The company also announced the launch of Eleva Travel, a tour operator in Mexico that will open in July and initially target Mexicans traveling domestically.
“While the results are better than expected, these are still depressed figures for what is traditionally Transat’s strongest quarter,” said RBC Capital Markets analyst Tanya Messinger.
“In its first-quarter report, management guided for a loss in the second quarter due to heavy competition and package price weakness. As a result, these weak figures are not a surprise. We expect investors to focus on outlook, which indicates to us that conditions remain difficult.”
With a significant portion of its inventory still unsold, the Montreal-based company said it could not issue a detailed forecast for summer results. A stronger Canadian dollar against European currencies will also hurt income, it said.

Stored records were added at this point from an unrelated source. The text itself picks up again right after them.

Computed values

| Crystal | System | Theory | Result |
|---|---|---|---|
| pair of neutral F and Na atoms in vacuum | lowest electronic state found, positive if the Na end is positive | scalar-relativistic r2SCAN | μ(R = 0.35 Å) -0.73 D; μ(R = 0.4 Å) -1.59 D; μ(R = 0.45 Å) -2.29 D; μ(R = 0.5 Å) -2.69 D; μ(R = 0.6 Å) -3.06 D; μ(R = 0.7 Å) -3.22 D |
| gaseous [AgI]2 | - | PBE0-D3(BJ) | dipole moment 0.03 D; E$_{HOMO}$ -7.08 eV; theoretical H-L gap 4.85 eV; ZPVE 4.0 kJ mol⁻¹; standard molar entropy at 298 K 385 J/(mol K); harmonic wavenumber of the most intense infrared absorption 167 cm^-1 |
| Compound | Space group | Functional | Result |
|---|---|---|---|
| GdPSe₂S₂ | No. 2 | r²SCAN+rVV10 | EFG Vzz (Gd) -7.57 ×10²¹ V/m²; Gd-site field-gradient asymmetry parameter 0.77; unsigned quadrupole coupling constant (QCC) of Gd 232 MHz; highest-frequency Gd NQR line 127 MHz; EFG Vzz (P) -1.82 ×10²¹ V/m²; P-site field-gradient asymmetry parameter 0.38 |
| SrMn(BO₃)₂ | No. 148 | r²SCAN+U | elastic stiffness constant C15 -22.3 GPa |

Simulation summary

We ran harmonic transition-state theory on RPBE//rev-vdW-DF2 on the reaction Si3H8* → SiH3SiH2* + SiH3* on Si-terminated CoSi2(111) (remark: a bond is so stretched that an adsorbate may be little more than its pieces) and found that its log10 of the reverse rate coefficient in s⁻¹ per surface site at 300 °C, for unit coverages of the reacting species is -8.0. We ran harmonic transition-state theory on optB88-vdW//rev-vdW-DF2 on MoO₂Cl₂(a) + H(a) → MoO₂Cl(a) + HCl(a) on tetragonal MoSi₂(112) (Si-terminated) (remark: the same calculation in rev-vdW-DF2 missed its lab check on barriers; the surface itself rearranges; a lower path, on which other bonds change too, may exist; only an estimate, as no saddle converged) and found that its log10 of the reverse rate coefficient in s⁻¹ per surface site at 300 °C, for unit coverages of the reacting species is -1.1. We ran harmonic transition-state theory on RPBE//rev-vdW-DF2 on the reaction Ru(CH2CHCH2)2(cod)* + O* → Ru(CH2CHCH2)(CH2CCH2)(cod)* + OH* on Ru(0001) (cod: 1,5-cyclooctadiene) (remark: a bond is so stretched that an adsorbate may be little more than its pieces) and found that its log10 of the reverse rate coefficient in s⁻¹ per surface site at 300 °C, for unit coverages of the reacting species is -0.6. When the reaction Ti(N(CH3)2)3(Cp)* → Ti(N(CH3)2)2(Cp)* + N(CH3)2* on Al-terminated γ-TiAl(110) is calculated with harmonic transition-state theory on RPBE//rev-vdW-DF2 (remark: may include the slab's own magnetism), the log10 of the reverse rate coefficient in s⁻¹ per surface site at 300 °C, for unit coverages of the reacting species is -4.3 and the log10 of the reaction probability per incident gas molecule at 300 °C is -22.5. We ran harmonic transition-state theory on RPBE//rev-vdW-DF2 on the surface reaction SiBr₂(CH₃)₂_ads → SiBr(CH₃)₂_ads + Br_ads on single-crystal Mo(110) (remark: the barrier may be too low, as DFT didn't follow the whole path) and found that its log10 of the reverse rate coefficient in s⁻¹ per surface site at 300 °C, for unit coverages of the reacting species is 10.4 and its log10 of the reaction probability per incident gas molecule at 300 °C is -8.4. We ran harmonic transition-state theory on r2SCAN+rVV10//rev-vdW-DF2 on SiICH₂CHCH₂(a) → SiCH₂CHCH₂(a) + I(a) on NiSi(111)-Ni/Si (remark: the same calculation in rev-vdW-DF2 missed its lab check on barriers; a pose that displaces a surface atom is lower; the saddle has no imaginary mode on a rigid slab; the surface itself rearranges) and found that its log10 of the reverse rate coefficient in s⁻¹ per surface site at 300 °C, for unit coverages of the reacting species is 9.0. When the reaction C2H4* → CH2CH* + H* on Ir(111) precovered with 3.9 C per nm² (1.03 nm² cell) is calculated with harmonic transition-state theory on RPBE//rev-vdW-DF2 (remark: the layer rearranges into a lower form than its reference; the search may have missed a lower arrangement of the layer), the log10 of the reverse rate coefficient in s⁻¹ per surface site at 300 °C, for unit coverages of the reacting species is 9.9. We ran harmonic transition-state theory on r2SCAN+rVV10//rev-vdW-DF2 on HCHO_ad → HCO_ad + H_ad on TiSi₂(021) (C49 phase, Si termination, axes b > c > a) (remark: the same calculation in rev-vdW-DF2 missed its lab check on barriers) and found that its log10 of the reverse rate coefficient in s⁻¹ per surface site at 300 °C, for unit coverages of the reacting species is 5.9 and its log10 of the reaction probability per incident gas molecule at 300 °C is 0.0. We ran harmonic transition-state theory on RPBE//rev-vdW-DF2 on the reaction CCHC* → CHC* + C* on Si-terminated HfSi(210) (axes b < c < a) (remark: the surface itself rearranges) and found that its log10 of the reverse rate coefficient in s⁻¹ per surface site at 300 °C, for unit coverages of the reacting species is 6.5. We ran harmonic transition-state theory on r2SCAN+rVV10//rev-vdW-DF2 on AlFI(a) → AlI(a) + F(a) on CoAl(110)-Al/Co (remark: the same calculation in rev-vdW-DF2 missed its lab check on barriers; the slab's lower magnetic state isn't used) and found that its log10 of the reverse rate coefficient in s⁻¹ per surface site at 300 °C, for unit coverages of the reacting species is 11.1. We ran harmonic transition-state theory on r2SCAN+rVV10//rev-vdW-DF2 on the reaction Mo(NH2)(CO)3* → Mo(NH2)(CO)2* + CO* on Mo/N-terminated β-Mo2N(001) (remark: the same calculation in rev-vdW-DF2 missed its lab check on barriers; the surface itself rearranges) and found that its log10 of the reverse rate coefficient in s⁻¹ per surface site at 300 °C, for unit coverages of the reacting species is 3.0. We ran harmonic transition-state theory on RPBE//rev-vdW-DF2 on Nb(CH₃)₃* → Nb(CH₃)₂* + CH₃* on Si-terminated NbSi₂(10-12) (remark: a bond is so stretched that an adsorbate may be little more than its pieces; an earlier saddle may be higher; only an estimate, as no saddle converged) and found that its log10 of the reverse rate coefficient in s⁻¹ per surface site at 300 °C, for unit coverages of the reacting species is 5.9. We ran harmonic transition-state theory on r2SCAN+rVV10//rev-vdW-DF2 on the reaction TiCl4* + AlH3* → AlH3Cl* + TiCl3* on Al-terminated Al3Ti(110) (remark: the same calculation in rev-vdW-DF2 missed its lab check on barriers; may include the slab's own magnetism) and found that its log10 of the reverse rate coefficient in s⁻¹ per surface site at 300 °C, for unit coverages of the reacting species is 6.9. We ran harmonic transition-state theory on optB88-vdW//rev-vdW-DF2 on the surface reaction SiH₃F_ads → SiH₂F_ads + H_ads on single-crystal Rh(111) (remark: the same calculation in rev-vdW-DF2 missed its lab check on barriers; it probably has a faster way to split; no saddle was found on the path; a reactant or product has no intact minimum; further bonds break past the saddle) and found that its log10 of the reverse rate coefficient in s⁻¹ per surface site at 300 °C, for unit coverages of the reacting species is 2.5. When the reaction Cu(vtms)* → Cu* + vtms* on Al-terminated θ-CuAl2(001) (vtms: vinyltrimethylsilane, SiC5H12) is calculated with harmonic transition-state theory on rev-vdW-DF2 (remark: this method missed its lab check on barriers; the surface itself rearranges; the saddle has no imaginary mode on a rigid slab), the log10 of the reverse rate coefficient in s⁻¹ per surface site at 300 °C, for unit coverages of the reacting species is 8.0. When the reaction Al(Me-amd)Cl2* → AlCl2* + Me-amd* on Al/Rh-terminated RhAl(110) (Me-amd: N,N'-dimethylacetamidinate) is calculated with harmonic transition-state theory on RPBE//rev-vdW-DF2 (remark: a lower minimum than the products' lies just after the saddle), the log10 of the reverse rate coefficient in s⁻¹ per surface site at 300 °C, for unit coverages of the reacting species is 10.4.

Experiment gives ZnGeN2 (Pna21) a highest zone-centre phonon of 785.9 cm⁻¹ (single crystal, polarized micro-Raman). PET-MAD-S 1.6 (machine-learned potential) gives zinc germanium nitride (ZnGeN2) (space group R-3m) (remark: without LO-TO splitting) a highest Γ-point phonon frequency of 674 cm-1. In experiments on Cu2O (cuprite, Pn-3m) at ambient pressure, the highest zone-centre phonon is 605 cm⁻¹ (single crystal, infrared reflectance with Kramers-Kronig transformation). PBEsol gives cuprite copper(I) oxide (external pressure of 8 GPa) (remark: without LO-TO splitting) a highest Γ-point phonon frequency of 714 cm-1. PET-OMat-S (machine-learned potential) gives SrCP2 (space group R-3m) (remark: without LO-TO splitting) a highest Γ-point phonon frequency of 1249 cm-1. r²SCAN gives rock-salt tin arsenide (external pressure of 1.5 GPa) (remark: without LO-TO splitting) a highest Γ-point phonon frequency of 91 cm-1. PBEsol gives alpha-ThSi2-type lanthanum disilicide (space group I4_1/amd) (constrained to the SrSi2 lattice) (remark: without LO-TO splitting) a highest Γ-point phonon frequency of 405 cm-1. In experiments on InP (zinc blende, F-43m), the highest zone-centre phonon is 302 cm⁻¹ (confocal micro-Raman). PET-OMAD-S (machine-learned potential) gives wurtzite indium(III) phosphide (space group P6_3mc) (remark: without LO-TO splitting) a highest Γ-point phonon frequency of 320 cm-1. PBEsol predicts that NaSbF6 (space group Fm-3m) (remark: without LO-TO splitting) has a highest Γ-point phonon frequency of 628 cm-1. PBEsol predicts that CrB-type BaPb (space group Cmcm) (remark: without LO-TO splitting) has a highest Γ-point phonon frequency of 103 cm-1. PET-OMAD-S (machine-learned potential) gives In2AlP2As (space group I-4m2) (remark: without LO-TO splitting) a highest Γ-point phonon frequency of 393 cm-1. PBEsol predicts that Ti2MoAl5 (space group P4/mmm) (remark: without LO-TO splitting) has a highest Γ-point phonon frequency of 350 cm-1. In experiments on Mg (P63/mmc), the highest zone-centre phonon is 7.23 THz (hcp, 290 K, Γ3+ mode, from force-constant fit to measured phonon data). PBEsol gives hcp magnesium metal (remark: without LO-TO splitting) a highest Γ-point phonon frequency of 255 cm-1. PBEsol gives MgZnO2 (space group P-6m2) (remark: without LO-TO splitting) a highest Γ-point phonon frequency of 507 cm-1. PBEsol gives ordered In0.5Sc0.5N (space group P-4m2) (remark: without LO-TO splitting) a highest Γ-point phonon frequency of 588 cm-1. PBEsol predicts that B2 ScAg (remark: without LO-TO splitting) has a highest Γ-point phonon frequency of 168 cm-1. PBEsol gives ZrWN (space group P4/nmm) (remark: without LO-TO splitting) a highest Γ-point phonon frequency of 454 cm-1. In experiments on unstrained SrO (Fm-3m), the highest zone-centre phonon is 224 cm⁻¹. PBEsol gives rock-salt strontia (space group Fm-3m) (under biaxial strain of +1% in the (111) plane) (remark: without LO-TO splitting) a highest Γ-point phonon frequency of 198 cm-1. PBEsol gives CdZnS2 (space group P-4m2) (remark: without LO-TO splitting) a highest Γ-point phonon frequency of 307 cm-1. PET-OMat-S+D3(BJ) (machine-learned potential) predicts that LiBGeSe4 (space group I-4) (remark: without LO-TO splitting) has a highest Γ-point phonon frequency of 585 cm-1. PET-OMat-S (machine-learned potential) gives ordered Ta0.5Nb0.5Al (space group Fm-3m) (remark: without LO-TO splitting) a highest Γ-point phonon frequency of 291 cm-1. PET-OMAD-S (machine-learned potential) gives beta-strontium disilicide (remark: without LO-TO splitting) a highest Γ-point phonon frequency of 437 cm-1. Measurements on Si (diamond, Fd-3m) at ambient pressure find a highest zone-centre phonon of 521 cm⁻¹ (Raman scattering). PBEsol gives diamond cubic Si (space group Fd-3m) (at 6 GPa) (remark: without LO-TO splitting) a highest Γ-point phonon frequency of 539 cm-1. PET-OMAD-S (machine-learned potential) gives ullmannite-type PdSbS (space group P2_13) (remark: without LO-TO splitting) a highest Γ-point phonon frequency of 281 cm-1. PBEsol gives InAl2P3 (space group I-4m2) (remark: without LO-TO splitting) a highest Γ-point phonon frequency of 428 cm-1. PBEsol gives delta′-niobium mononitride (space group P6_3/mmc) (remark: without LO-TO splitting) a highest Γ-point phonon frequency of 661 cm-1. r²SCAN gives AlB2-type scandium diboride (external pressure of 1.5 GPa) (remark: without LO-TO splitting) a highest Γ-point phonon frequency of 766 cm-1. PET-OMAD-S (machine-learned potential) gives VZr2CN2 (space group P3m1) (remark: without LO-TO splitting) a highest Γ-point phonon frequency of 630 cm-1. Experiment gives TiO2 (anatase, I41/amd) at ambient pressure a highest zone-centre phonon of 639 cm⁻¹ (powder, Raman). PBEsol gives anatase titania (external pressure of 7.5 GPa) (remark: without LO-TO splitting) a highest Γ-point phonon frequency of 648 cm-1. PBEsol gives TaVC2 (space group P-6m2) (remark: without LO-TO splitting) a highest Γ-point phonon frequency of 797 cm-1. In experiments on RbBr (Fm-3m), the highest zone-centre phonon is 88 cm⁻¹ (film, far-infrared transmission). PBEsol predicts that CsCl-type rubidium bromide (remark: without LO-TO splitting) has a highest Γ-point phonon frequency of 75 cm-1. PBEsol predicts that InAl2N3 (space group P3m1) (remark: without LO-TO splitting) has a highest Γ-point phonon frequency of 779 cm-1. PET-MAD-S 1.6 (machine-learned potential) predicts that Ti2CuAl (space group I4/mmm) (remark: without LO-TO splitting) has a highest Γ-point phonon frequency of 375 cm-1. PET-OMAD-S (machine-learned potential) predicts that RhO2 (space group P42/mnm) (remark: without LO-TO splitting) has a highest Γ-point phonon frequency of 730 cm-1.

For its Canada-Europe market, Transat said capacity is about 15 percent above last summer and the percentage of available seats filled with paying customers is “slightly higher” than last year.
The market for Canadian travel to sun destinations is similar to last year, Transat said.
For the second quarter, ended April 30, Transat earned C$6.2 million ($6.02 million), or 16 Canadian cents a share, down from C$42.2 million, or C$1.27 per share, a year ago.
Adjusting for fuel hedging, restructuring gains and the revaluation of asset-backed commercial paper, it lost C$2.7 million, or 7 Canadian cents a share.
Messinger said she expected an adjusted loss of 15 Canadian cents a share, while the average estimate was for a loss of 9 Canadian cents a share.
Revenue fell 6.1 percent to C$1.06 billion as European sales fell 19 percent and lower fares offset an increase in customers.
Transat recorded C$4 million in costs due to the volcanic eruption in Iceland that closed European airspace in April.
“Although we expect near-term challenges to continue, in our view Transat is well-positioned to withstand the industry shakeout with C$207 million of cash versus on-balance-sheet debt of C$55 million,” Messinger wrote.